Corporate Social Responsibility
As of now, companies that are required to budget for CSR must disclose in their annual reports the reasons why they were unable to fully spend these funds. Now, any unspent annual CSR funds must be transferred to one of the funds under Schedule 7 of the Act (for example, the Prime Minister’s Relief Fund) within six months of the financial year.

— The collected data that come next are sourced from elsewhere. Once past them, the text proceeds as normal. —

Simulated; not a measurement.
{"formula": "Cs3AuHCl", "space_group": "P2_1/m", "property": "relaxed structure and formation energy", "method": {"name": "r²SCAN+rVV10", "program": "our DFT code"}, "notes": ["A learned potential took the relaxation's first steps, and DFT finished it. No distortion of lower symmetry was looked for, except any that an order of spins or orbitals brings, so the crystal may be unstable against one.", "The values with spin–orbit coupling rest on a further run, with no atom moved. All the others leave it out. In our tests on six compounds, our DFT code and VASP differed by 0.01 eV per atom on average in the coupling's effect on the formation energy.", "The hull is built from a list of measured and predicted phases of these elements, in the same method. Most of those were relaxed by a learned potential and then loosely by DFT, which in a few left the potential's cell as it was.", "In our tests the cohesive energies of 22 transition metals missed by 0.4 eV per atom on average, and a compound carries its elements' errors in proportion.", "A label such as Cs1 counts that element's sites, in the structure's order.", "The formation energy is relative to bcc Cs, fcc Au, H₂ molecules and Cl₂ molecules.", "Our list of phases has no other structure of this formula, so none was compared.", "In our tests on compounds of Rh, Ir, Pd, Pt or Au with oxygen or a halogen, the gap in r²SCAN+rVV10 was typically 30 to 50% narrower than HSE06's, which may itself be too wide."], "caution": "Some of these results are doubtful; see the notes after them.", "structure": {"cell": {"a": 8.334, "b": 4.699, "c": 12.398, "beta": 102.48}, "sites": [["Cs", "2e", -0.061, 0.25, 0.324], ["Cs", "2e", 0.2762, 0.25, 0.9841], ["Cs", "2e", 0.4517, 0.25, 0.3288], ["Au", "2e", 0.8518, 0.25, 0.8212], ["H", "2e", 0.625, 0.25, 0.1398], ["Cl", "2e", 0.2626, 0.25, 0.5516]], "relaxed_in": "r²SCAN+rVV10", "before_relaxation": {"source": "a calculated one from the Alexandria database", "space_group": "P2_1/m", "cell": {"a": 9.288, "b": 5.351, "c": 11.078, "beta": 108.21}, "sites": [["Cs", "2e", 0.0093, 0.25, 0.3033], ["Cs", "2e", 0.3107, 0.25, 0.9719], ["Cs", "2e", 0.5798, 0.25, 0.366], ["Au", "2e", 0.732, 0.25, 0.7553], ["H", "2e", 0.6494, 0.25, 0.1257], ["Cl", "2e", 0.1852, 0.25, 0.6211]]}}, "values": {"formation_energy_eV_per_atom": -0.92, "energy_above_hull_meV_per_atom": 67, "cohesive_energy_eV_per_atom": 2.55, "band_gap_eV": 2.41, "gap_is_direct": false, "least_direct_gap_eV": 2.48, "density_g_per_cm3": 4.43, "volume_Å3_per_atom": 39.51, "magnetic_order": "none", "formation_energy_with_spin_orbit_eV_per_atom": -0.899, "band_gap_with_spin_orbit_eV": 2.36, "least_direct_gap_with_spin_orbit_eV": 2.41, "dimensions_of_bonding": 3, "is_polar": false, "nearest_neighbours_Å": {"Cs–H": 3.01, "Cs–Cl": 3.44, "Cs–Au": 3.63}, "neighbours": {"Cs1": "1 H at 3.08 Å, 3 Cl (2 at 3.44 and 1 at 3.46 Å) and 2 Au at 3.63 Å [CsHCl₃, all to one side, with angles of 85, 86, 90 and 174°]", "Cs2": "3 H (2 at 3.02 and 1 at 3.12 Å) and 3 Au (1 at 3.67 and 2 at 3.69 Å)", "Cs3": "1 H at 3.01 Å, 3 Cl (2 at 3.44 and 1 at 3.46 Å) and 2 Au at 3.65 Å [CsHCl₃, with angles of 86, 93 and 178°]", "Au": "7 Cs at 3.63 to 3.69 Å", "H": "5 Cs at 3.01 to 3.12 Å [distorted HCs₅ trigonal bipyramid]", "Cl": "6 Cs (4 at 3.44 and 2 at 3.46 Å) [ClCs₆ trigonal prism]"}, "lowest_mixture_of_other_formulas": [{"formula": "CsCl", "space_group": "Pm-3m", "share_of_atoms": 0.333, "formation_energy_eV_per_atom": -2.341, "structure_is_from": "the Materials Project"}, {"formula": "CsH", "space_group": "Pm-3m", "share_of_atoms": 0.333, "formation_energy_eV_per_atom": -0.3, "structure_is_from": "the Materials Project"}, {"formula": "CsAu", "space_group": "Cmcm", "share_of_atoms": 0.333, "formation_energy_eV_per_atom": -0.321, "structure_is_from": "Alexandria"}], "energy_above_that_mixture_meV_per_atom": 67}, "notes_on_the_results": {"notes": ["The crystal's relaxation moved far from the starting structure.", "The CsH in the mixture lies 7 meV per atom below a measured form, which is in space group Fm-3m (COD 9008622).", "The CsAu in the mixture lies 4 meV per atom below a measured form, which is in space group Pm-3m (COD 1517937).", "No moments survive from a start with parallel spins.", "The band gap is indirect, from the zone-boundary point k = (0.5, 0.5, −0.5) to Γ. The least direct gap lies at the zone-boundary point k = (0.5, 0.5, −0.5). Here k is in the reciprocal axes of the conventional cell."], "on_the_method": {"known_error": "On compounds with a large volume per atom in our tests, it missed measured formation enthalpies by 0.06 eV per atom and volumes by 1.7% on average. Its competing phases and elements may have used any of our builds. Put on one zero, their energies agreed within 0.13 meV per atom in nine of ten, but about one magnetic run in fifty ended in another state."}}, "run_times": {"relaxation_and_ground_state": ["The learned potential PET-MAD, first guess at the structure, which DFT may not use (12 atoms): 15 s on 4 vCPUs (AMD EPYC).", "Our DFT code, r²SCAN+rVV10 single point, 2 runs (12 atoms): 10 s (18 k-points) and 33 s (24 k-points, spin-polarised) on 4 vCPUs (Intel Xeon).", "Our DFT code, r²SCAN+rVV10 relaxation, 3 runs (12 atoms): from 7 s (24 k-points, 2 steps) to 21 s (24 k-points, 12 steps) on 16 vCPUs (Intel Xeon), summing to 45 s.", "Our DFT code, r²SCAN+rVV10 single point with band energies, 2 runs (12 atoms, 24 k-points): 13 s (bands at 73 k-points) and 13 s (bands at 22 k-points) on 16 vCPUs (Intel Xeon).", "Our DFT code, r²SCAN+rVV10 single point with band energies (12 atoms, 24 k-points, bands at 11 k-points): 17 s on 4 vCPUs (Intel Xeon).", "Our DFT code, r²SCAN+rVV10+SOC single point with band energies (12 atoms, 18 k-points, bands at 10 k-points): 17 s on 16 vCPUs (Intel Xeon).", "Together these used 28 vCPU-minutes."]}}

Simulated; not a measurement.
{"formula": "K3Li2PtF9", "space_group": "P-3m1", "property": "Bader charges", "method": {"name": "r²SCAN, with Bader's analysis of the density", "program": "our DFT code", "known_error": "In our tests on over 100 crystals, our DFT code's and VASP's mean charges of an element differed by 0.01 e in the median, and by about 0.3 e at most, in perchlorates, where our DFT code's match a calculation with all the electrons."}, "notes": ["Sites are numbered by element in the order of the structure's list, and are given only where an element's atoms differ by 0.05 e or more.", "A Bader charge is not an oxidation state: in a salt it's usually smaller, and in an alloy it also counts how the atoms share the space.", "Our own script averages the atoms' charges, and gives any maximum of the density on a bond between two like atoms of a non-metal or metalloid to those atoms.", "The values leave out spin–orbit coupling.", "The remaining notes are on the crystal's structure and ground state.", "In our tests on compounds of Rh, Ir, Pd, Pt or Au with oxygen or a halogen, the gap in r²SCAN was typically 30 to 50% narrower than HSE06's, which may itself be too wide.", "With spin–orbit coupling a gap in r²SCAN is usually too narrow, so it needn't be nearer the real one than the gap without."], "structure": {"cell": {"a": 5.712, "c": 7.211}, "sites": [["K", "1a", 0, 0, 0], ["K", "2d", "1/3", "2/3", 0.2963], ["Li", "2d", "1/3", "2/3", 0.8898], ["Pt", "1b", 0, 0, 0.5], ["F", "3e", 0.5, 0, 0], ["F", "6i", 0.1608, 0.8392, 0.6549]], "relaxed_in": "r²SCAN", "starting_structure": "a calculated one from the Alexandria database"}, "values": {"mean_charges_e": {"K": 0.9, "Li": 0.91, "Pt": 1.99, "F": -0.72}, "charges_of_unlike_sites_e": {"F1": -0.88, "F2": -0.64}, "mean_basin_volumes_Å3": {"K": 18.2, "Li": 3.1, "Pt": 11.9, "F": 14.6}}, "ground_state": {"method": "r²SCAN", "program": "our DFT code", "energy_above_hull_meV_per_atom": 22, "magnetic_order": "none"}, "run_times": {"this_property": ["Our DFT code, r²SCAN single point with Bader charges (15 atoms, 240 k-points): 23 s on 4 vCPUs (Intel Xeon)."]}}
[3.55, 14.28, 44.55], [2.03, 15.78, 44.65], [2.03, 15.78, 42.44], [3.55, 14.28, 42.46], [3.55, 14.28, 40.29], [2.03, 15.78, 40.3], [2.03, 15.78, 38.13], [3.55, 14.28, 38.11], [3.55, 14.28, 35.98], [2.03, 15.78, 35.96], [2.01, 15.79, 33.92], [3.54, 14.29, 33.71], [3.55, 11.28, 44.55], [2.03, 12.78, 44.65], [2.03, 12.78, 42.44], [3.55, 11.28, 42.46], [3.55, 11.28, 40.29], [2.03, 12.78, 40.3], [2.03, 12.78, 38.12], [3.55, 11.28, 38.11], [3.55, 11.28, 35.95], [2.03, 12.78, 35.94], [2.02, 12.78, 33.86], [3.54, 11.28, 33.74], [3.55, 8.27, 44.55], [2.03, 9.77, 44.65], [2.03, 9.78, 42.44], [3.55, 8.27, 42.46], [3.55, 8.27, 40.29], [2.03, 9.77, 40.3], [2.03, 9.78, 38.12], [3.55, 8.27, 38.11], [3.55, 8.28, 35.96], [2.03, 9.78, 35.94], [2.03, 9.78, 33.84], [3.54, 8.27, 33.75], [3.55, 5.27, 44.55], [2.03, 6.77, 44.65], [2.03, 6.77, 42.44], [3.55, 5.27, 42.46], [3.55, 5.27, 40.29], [2.03, 6.77, 40.3], [2.03, 6.78, 38.12], [3.55, 5.27, 38.11], [3.55, 5.27, 35.98], [2.03, 6.77, 35.95], [2.02, 6.78, 33.89], [3.55, 5.27, 33.72], [3.55, 2.27, 44.55], [2.03, 3.77, 44.65], [2.03, 3.77, 42.44], [3.55, 2.26, 42.46], [3.55, 2.27, 40.29], [2.03, 3.77, 40.3], [2.03, 3.77, 38.13], [3.55, 2.27, 38.11], [3.55, 2.26, 35.97], [2.03, 3.77, 35.95], [2.02, 3.76, 33.9], [3.55, 2.27, 33.74], [3.55, 20.29, 44.55], [2.03, 0.76, 44.65], [2.03, 0.77, 42.44], [3.55, 20.29, 42.46], [3.55, 20.29, 40.29], [2.03, 0.76, 40.3], [2.03, 0.77, 38.12], [3.55, 20.29, 38.11], [3.54, 20.29, 35.97], [2.03, 0.76, 35.95], [2.03, 0.76, 33.87], [3.54, 20.29, 33.77]], "relaxed_positions_A": [[0.04, 20.98, 6.55], [4.8, 9.13, 8.02], [2.01, 10.03, 7.86], [2.61, 7.18, 8.06], [1.55, 4.03, 8.08], [4.76, 4.54, 8.11], [5.71, 1.76, 8.03], [3.03, 1.91, 8.5], [0.04, 6.81, 8.38], [3.09, 8.76, 8.86], [6.05, 3.47, 8.89], [6.07, 0.0, 10.46], [1.6, 8.31, 10.33], [3.35, 10.29, 10.36], [4.21, 7.77, 10.36], [3.04, 5.26, 10.2], [4.61, 2.93, 10.41], [0.26, 5.0, 10.37], [1.18, 2.47, 10.39], [3.03, 8.76, 11.86], [0.0, 3.5, 11.86], [3.03, 1.75, 12.3], [0.0, 7.01, 12.3], [2.62, 7.12, 12.7], [4.66, 9.22, 12.7], [1.82, 9.94, 12.7], [5.65, 1.86, 12.7], [1.63, 3.97, 12.7], [4.85, 4.69, 12.7], [0.0, 0.0, 14.47], [3.03, 5.26, 14.47], [3.45, 3.39, 16.25], [1.4, 1.29, 16.25], [4.25, 0.57, 16.25], [0.42, 8.65, 16.25], [4.44, 6.55, 16.25], [1.21, 5.83, 16.25], [3.03, 8.76, 16.65], [0.0, 3.5, 16.65], [3.03, 1.75, 17.09], [0.0, 7.01, 17.09], [0.0, 0.0, 18.58], [4.49, 2.26, 18.58], [2.74, 0.23, 18.58], [1.87, 2.76, 18.58], [3.03, 5.26, 18.58], [1.46, 7.52, 18.58], [5.78, 5.49, 18.58], [4.9, 8.02, 18.58], [3.03, 1.75, 20.07], [0.0, 7.01, 20.07], [3.03, 8.76, 20.51], [0.0, 3.5, 20.51], [1.4, 1.29, 20.91], [4.25, 0.57, 20.91], [3.45, 3.39, 20.91], [4.44, 6.55, 20.91], [1.21, 5.83, 20.91], [0.42, 8.65, 20.91], [0.0, 0.0, 22.68], [3.03, 5.26, 22.68], [4.66, 9.22, 24.46], [1.82, 9.94, 24.46], [2.62, 7.12, 24.46], [1.63, 3.97, 24.46], [4.85, 4.69, 24.46], [5.65, 1.86, 24.46], [3.03, 1.75, 24.85], [0.0, 7.01, 24.85], [3.04, 8.76, 25.29], [6.07, 3.5, 25.31], [0.0, 0.01, 26.94], [1.57, 8.21, 26.75], [3.3, 10.26, 26.78], [4.2, 7.74, 26.77], [3.03, 5.25, 26.7], [4.63, 3.05, 26.82], [0.32, 5.03, 26.79], [1.17, 2.5, 26.8], [3.02, 8.74, 28.27], [0.04, 3.49, 28.3], [3.06, 1.55, 28.8], [6.07, 7.18, 28.67], [2.65, 7.04, 29.1], [4.59, 9.29, 29.09], [1.72, 9.82, 29.04], [5.62, 1.91, 29.11], [1.74, 3.86, 29.12], [5.02, 4.78, 29.23], [3.08, 5.21, 30.6], [0.04, 10.47, 6.55], [4.8, 19.64, 8.02], [2.01, 20.55, 7.86], [2.61, 17.69, 8.06], [1.55, 14.54, 8.08], [4.76, 15.05, 8.11], [5.71, 12.27, 8.03], [3.03, 12.43, 8.5], [0.04, 17.32, 8.38], [3.09, 19.27, 8.86], [6.05, 13.98, 8.89], [6.07, 10.51, 10.46], [1.6, 18.82, 10.33], [3.35, 20.8, 10.36], [4.21, 18.28, 10.36], [3.04, 15.78, 10.2], [4.61, 13.44, 10.41], [0.26, 15.51, 10.37], [1.18, 12.98, 10.39], [3.03, 19.27, 11.86], [0.0, 14.02, 11.86], [3.03, 12.26, 12.3], [0.0, 17.52, 12.3], [2.62, 17.63, 12.7], [4.66, 19.73, 12.7], [1.82, 20.45, 12.7], [5.65, 12.37, 12.7], [1.63, 14.48, 12.7], [4.85, 15.2, 12.7], [0.0, 10.51, 14.47], [3.03, 15.77, 14.47], [3.45, 13.91, 16.25], [1.4, 11.8, 16.25], [4.25, 11.08, 16.25], [0.42, 19.16, 16.25], [4.44, 17.06, 16.25], [1.21, 16.34, 16.25], [3.03, 19.27, 16.65], [0.0, 14.02, 16.65], [3.03, 12.26, 17.09], [0.0, 17.52, 17.09], [0.0, 10.51, 18.58], [4.49, 12.77, 18.58], [2.74, 10.75, 18.58], [1.87, 13.27, 18.58], [3.03, 15.77, 18.58], [1.46, 18.03, 18.58], [5.78, 16.0, 18.58], [4.9, 18.53, 18.58], [3.03, 12.26, 20.07], [0.0, 17.52, 20.07], [3.03, 19.27, 20.51], [0.0, 14.02, 20.51], [1.4, 11.8, 20.91], [4.25, 11.08, 20.91], [3.45, 13.91, 20.91], [4.44, 17.06, 20.91], [1.21, 16.34, 20.91], [0.42, 19.16, 20.91], [0.0, 10.51, 22.68], [3.03, 15.77, 22.68], [4.66, 19.73, 24.46], [1.82, 20.45, 24.46], [2.62, 17.63, 24.46], [1.63, 14.48, 24.46], [4.85, 15.2, 24.46], [5.65, 12.37, 24.46], [3.03, 12.26, 24.85], [0.0, 17.52, 24.85], [3.03, 19.28, 25.29], [6.07, 14.02, 25.31], [0.0, 10.53, 26.94], [1.57, 18.71, 26.75], [3.3, 20.77, 26.78], [4.21, 18.25, 26.78], [3.03, 15.77, 26.71], [4.63, 13.56, 26.82], [0.31, 15.54, 26.79], [1.17, 13.01, 26.8], [3.02, 19.24, 28.28], [0.05, 14.01, 28.3], [3.06, 12.08, 28.8], [0.0, 17.69, 28.68], [2.66, 17.54, 29.11], [4.58, 19.8, 29.1], [1.71, 20.33, 29.03], [5.63, 12.43, 29.12], [1.75, 14.39, 29.12], [5.02, 15.3, 29.24], [3.1, 15.71, 30.63], [0.51, 17.29, 44.54], [5.06, 18.79, 44.65], [5.06, 18.79, 42.44], [0.51, 17.28, 42.45], [0.51, 17.29, 40.28], [5.06, 18.79, 40.29], [5.06, 18.79, 38.12], [0.51, 17.29, 38.1], [0.51, 17.29, 35.97], [5.06, 18.79, 35.92], [5.06, 18.79, 33.82], [0.51, 17.28, 33.72], [0.51, 14.28, 44.54], [5.06, 15.78, 44.65], [5.06, 15.78, 42.44], [0.51, 14.28, 42.45], [0.51, 14.28, 40.28], [5.06, 15.78, 40.29], [5.06, 15.78, 38.12], [0.51, 14.28, 38.1], [0.51, 14.28, 35.97], [5.06, 15.78, 35.93], [5.07, 15.78, 33.86], [0.51, 14.28, 33.73], [0.51, 11.28, 44.54], [5.06, 12.78, 44.65], [5.06, 12.78, 42.44], [0.51, 11.28, 42.45], [0.51, 11.28, 40.28], [5.06, 12.78, 40.29], [5.06, 12.78, 38.12], [0.51, 11.28, 38.1], [0.51, 11.28, 35.95], [5.06, 12.78, 35.92], [5.07, 12.78, 33.82], [0.51, 11.28, 33.73], [0.51, 8.27, 44.54], [5.06, 9.78, 44.65], [5.06, 9.78, 42.44], [0.51, 8.27, 42.45], [0.51, 8.28, 40.28], [5.06, 9.77, 40.29], [5.06, 9.78, 38.11], [0.51, 8.28, 38.1], [0.51, 8.28, 35.96], [5.06, 9.78, 35.92], [5.06, 9.78, 33.81], [0.51, 8.27, 33.73], [0.51, 5.27, 44.54], [5.06, 6.77, 44.65], [5.06, 6.77, 42.44], [0.51, 5.27, 42.45], [0.51, 5.27, 40.28], [5.06, 6.77, 40.29], [5.06, 6.77, 38.12], [0.51, 5.27, 38.1], [0.51, 5.27, 35.97], [5.06, 6.77, 35.93], [5.07, 6.78, 33.85], [0.52, 5.27, 33.72], [0.51, 2.27, 44.54], [5.06, 3.77, 44.65], [5.06, 3.77, 42.44], [0.51, 2.27, 42.45], [0.51, 2.27, 40.28], [5.06, 3.77, 40.29], [5.06, 3.77, 38.12], [0.51, 2.27, 38.1], [0.51, 2.26, 35.96], [5.06, 3.77, 35.93], [5.07, 3.77, 33.84], [0.51, 2.27, 33.74], [0.51, 20.29, 44.54], [5.06, 0.77, 44.65], [5.06, 0.77, 42.44], [0.51, 20.29, 42.45], [0.51, 20.29, 40.28], [5.06, 0.76, 40.29], [5.06, 0.76, 38.11], [0.51, 20.29, 38.1], [0.51, 20.29, 35.95], [5.06, 0.77, 35.92], [5.07, 0.76, 33.82], [0.51, 20.29, 33.73], [3.55, 17.29, 44.54], [2.03, 18.79, 44.65], [2.03, 18.79, 42.44], [3.55, 17.28, 42.45], [3.55, 17.29, 40.28], [2.03, 18.79, 40.29], [2.03, 18.79, 38.12], [3.55, 17.29, 38.1], [3.55, 17.29, 35.97], [2.03, 18.79, 35.92], [2.03, 18.79, 33.82], [3.55, 17.28, 33.71], [3.55, 14.28, 44.54], [2.03, 15.78, 44.65], [2.03, 15.78, 42.44], [3.55, 14.28, 42.45], [3.55, 14.28, 40.28], [2.03, 15.78, 40.29], [2.03, 15.78, 38.12], [3.55, 14.28, 38.1], [3.55, 14.28, 35.97], [2.03, 15.78, 35.94], [2.02, 15.78, 33.89], [3.55, 14.29, 33.71], [3.55, 11.28, 44.54], [2.03, 12.78, 44.65], [2.03, 12.78, 42.44], [3.55, 11.28, 42.45], [3.55, 11.28, 40.28], [2.03, 12.78, 40.29], [2.03, 12.78, 38.12], [3.55, 11.28, 38.1], [3.55, 11.28, 35.95], [2.03, 12.78, 35.92], [2.03, 12.78, 33.83], [3.55, 11.28, 33.72], [3.55, 8.27, 44.54], [2.03, 9.78, 44.65], [2.03, 9.78, 42.44], [3.55, 8.27, 42.45], [3.55, 8.28, 40.28], [2.03, 9.77, 40.29], [2.03, 9.78, 38.11], [3.55, 8.28, 38.1], [3.55, 8.28, 35.96], [2.03, 9.78, 35.92], [2.03, 9.78, 33.81], [3.55, 8.27, 33.72], [3.55, 5.27, 44.54], [2.03, 6.77, 44.65], [2.03, 6.77, 42.44], [3.55, 5.27, 42.45], [3.55, 5.27, 40.28], [2.03, 6.77, 40.29], [2.03, 6.77, 38.12], [3.55, 5.27, 38.1], [3.55, 5.27, 35.97], [2.03, 6.77, 35.93], [2.03, 6.78, 33.87], [3.55, 5.27, 33.72], [3.55, 2.27, 44.54], [2.03, 3.77, 44.65], [2.03, 3.77, 42.44], [3.55, 2.27, 42.45], [3.55, 2.27, 40.28], [2.03, 3.77, 40.29], [2.03, 3.77, 38.12], [3.55, 2.27, 38.1], [3.55, 2.26, 35.96], [2.03, 3.77, 35.93], [2.03, 3.76, 33.87], [3.55, 2.27, 33.71], [3.55, 20.29, 44.54], [2.03, 0.77, 44.65], [2.03, 0.77, 42.44], [3.55, 20.29, 42.45], [3.55, 20.29, 40.28], [2.03, 0.76, 40.29], [2.03, 0.76, 38.11], [3.55, 20.29, 38.1], [3.55, 20.29, 35.95], [2.03, 0.76, 35.92], [2.03, 0.76, 33.83], [3.55, 20.29, 33.73]], "largest_force_eV_per_A": 0.041}, "notes_on_the_results": {"known_limit": "Against measurements of liquid metals on crystals with a gap, this method's works of separation did worse than predicting no change. They are those of ideal, clean faces, and can be many times the measured ones, above all on diamond, SiC and nitrides. ", "warnings": ["Ba₄Ta₂O₉'s bare levels, and so the dipole, are those of its partly filled plane, and may be far from a real surface's. So may the line-up, where the crystals hardly bond."]}, "run_times": ["structure search with the learned potential PET-MAD and D3 (348 atoms): 458 s on 16 vCPUs (AMD EPYC).", "r²SCAN+rVV10 potentials and edges of a bulk crystal in our DFT code (30 atoms): 9 s on 16 vCPUs (AMD EPYC).", "HSE06 band edges of a bulk crystal in our DFT code (30 atoms): 21 s on 60 vCPUs (AMD EPYC).", "r²SCAN+rVV10 relaxation of a slab in our DFT code (348 atoms): 4,482 s on 60 vCPUs (Intel Xeon).", "r²SCAN+rVV10 single point of a slab in our DFT code (348 atoms): 693 s on 60 vCPUs (AMD EPYC).", "r²SCAN+rVV10 relaxation of a slab in our DFT code, 2 runs (168 to 180 atoms): 270 to 884 s each on 16 vCPUs (AMD EPYC, Intel Xeon).", "r²SCAN+rVV10 single point of a slab in our DFT code, 2 runs (168 to 180 atoms): 273 to 379 s each on 16 vCPUs (AMD EPYC, Intel Xeon)."]}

Under the Act, the National Financial Reporting Authority can debar a member or firm from practising as a Chartered Accountant for six months to 10 years in case of proven misconduct. The Bill amends this punishment to provide for debarment from appointment as an auditor or internal auditor of a company, or performing a company’s valuation, for the same period.
Registration of charges
Under the Act, companies must register charges (mortgages, etc.) on their property within 30 days of creation of the charge, extendable up to 300 days with permission from the Registrar of Companies. The Bill changes the deadline to 60 days (extendable by 60 days).
Change in approving authority
Under the Act, change in period of financial year for a company associated with a foreign company, has to be approved by the National Company Law Tribunal (NCLT). Any alteration in the incorporation document of a public company which has the effect of converting it to a private company, too, has to be approved by the NCLT. Under the Bill, these powers have been transferred to the central government.
Under the 2013 Act, a regional director can compound (settle) offences with a penalty of up to Rs 5 lakh. This ceiling has been raised to Rs 25 lakh in the amendment.
Bar on holding office
Under the existing Act, the central government or certain shareholders can apply to the NCLT for relief against mismanagement of the affairs of the company. The Bill states that in such a complaint, the government may also make a case against an officer of the company on the ground that he is not fit to hold office in the company, for reasons such as fraud or negligence. If the NCLT passes an order against the officer, he will not be eligible to hold office in any company for five years.